▶ **How to complete this task**
In the records below, find the line that contains "Sb 5.631 5.624 12.781" and repeat it, along with each line after it, exactly as written.

%%

Relaxed structures: CaZn2Sb2

Films of CaZn2Sb2 were cut with (010) or (110) faces. Each has the bulk's composition, and bare surfaces. Indices refer to the conventional cell of the ordered crystal (Amm2). The in-plane lattice was held at the bulk's, and all atoms relaxed.

CaZn2Sb2 (Amm2), relaxed in PBEsol:
{"group": "Amm2", "cell": {"a": 4.335, "b": 4.282, "c": 13.37}, "sites": [["Ca", "2a", 0, 0, 0.999], ["Sb", "2a", 0, 0, 0.6786], ["Sb", "2b", 0.5, 0, 0.4303], ["Zn", "2a", 0, 0, 0.2988], ["Zn", "2b", 0.5, 0, 0.793]]}

The (010) surface of CaZn2Sb2 (Amm2), 12.9 Å film, relaxed in PBEsol:
30
Lattice="13.3699 0 0 0 4.3353 0 0 0 23.7128" pbc="T T F"
Sb 12.248 2.168 4.44
Zn 10.787 0 4.791
Sb 8.834 0 6.583
Ca 13.357 0 6.593
Zn 10.504 2.168 6.57
Sb 2.808 0 8.269
Zn 10.65 0 8.559
Sb 12.438 2.168 8.699
Ca 6.511 0 8.774
Zn 3.914 2.168 9.016
Ca 0.235 0 10.683
Sb 9.068 0 10.728
Zn 10.584 2.168 10.708
Zn 3.921 0 10.836
Sb 5.796 2.168 10.898
Sb 12.481 2.168 12.815
Zn 10.606 0 12.877
Sb 2.383 0 12.984
Ca 6.92 0 13.03
Zn 3.899 2.168 13.005
Zn 10.599 2.168 14.697
Ca 13.196 0 14.939
Sb 5.753 2.168 15.014
Zn 3.965 0 15.154
Sb 9.493 0 15.444
Sb 2.149 0 17.13
Ca 6.672 0 17.12
Zn 3.819 2.168 17.142
Zn 4.102 0 18.922
Sb 5.563 2.168 19.273

The (110) surface of CaZn2Sb2 (Amm2), 12.2 Å film, relaxed in PBEsol:
40
Lattice="6.0934 0 0 0 13.3699 0 0 0 23.666" pbc="T T F"
Sb 2.576 2.575 6.116
Ca 2.417 5.776 6.1
Sb 5.473 5.908 6.393
Zn 0.545 10.792 7.059
Zn 0.525 3.635 7.227
Zn 3.586 10.734 7.388
Sb 1.956 8.752 7.503
Zn 4.099 3.956 7.71
Sb 5.156 12.659 7.898
Ca 2.411 1.586 8.996
Sb 2.556 5.66 9.435
Ca 5.638 6.441 9.406
Sb 5.56 2.485 9.542
Zn 6.054 10.736 9.655
Zn 2.623 9.915 9.848
Sb 1.828 12.309 10.885
Zn 1.129 4.008 11.008
Zn 4.117 4.13 11.052
Sb 4.762 8.967 11.139
Ca 4.867 13.356 11.312
Ca 2.592 6.671 12.354
Sb 2.697 2.282 12.527
Zn 3.342 10.815 12.614
Zn 0.236 10.693 12.658
Sb 5.631 5.624 12.781
Zn 4.836 3.23 13.818
Zn 1.404 4.051 14.011
Sb 1.899 9.17 14.124
Sb 4.903 12.345 14.231
Ca 1.821 13.126 14.26
Ca 5.048 8.271 14.67
Sb 2.303 5.974 15.768
Zn 3.36 10.641 15.956
Sb 5.503 2.067 16.163
Zn 3.873 4.049 16.278
Zn 0.841 10.32 16.439
Zn 0.821 4.107 16.607
Sb 1.986 12.593 17.273
Sb 4.883 9.26 17.55
Ca 5.042 12.461 17.566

%%

▶ **Reply to the task**
Sb 5.631 5.624 12.781
Zn 4.836 3.23 13.818
Zn 1.404 4.051 14.011
Sb 1.899 9.17 14.124
Sb 4.903 12.345 14.231
Ca 1.821 13.126 14.26
Ca 5.048 8.271 14.67
Sb 2.303 5.974 15.768
Zn 3.36 10.641 15.956
Sb 5.503 2.067 16.163
Zn 3.873 4.049 16.278
Zn 0.841 10.32 16.439
Zn 0.821 4.107 16.607
Sb 1.986 12.593 17.273
Sb 4.883 9.26 17.55
Ca 5.042 12.461 17.566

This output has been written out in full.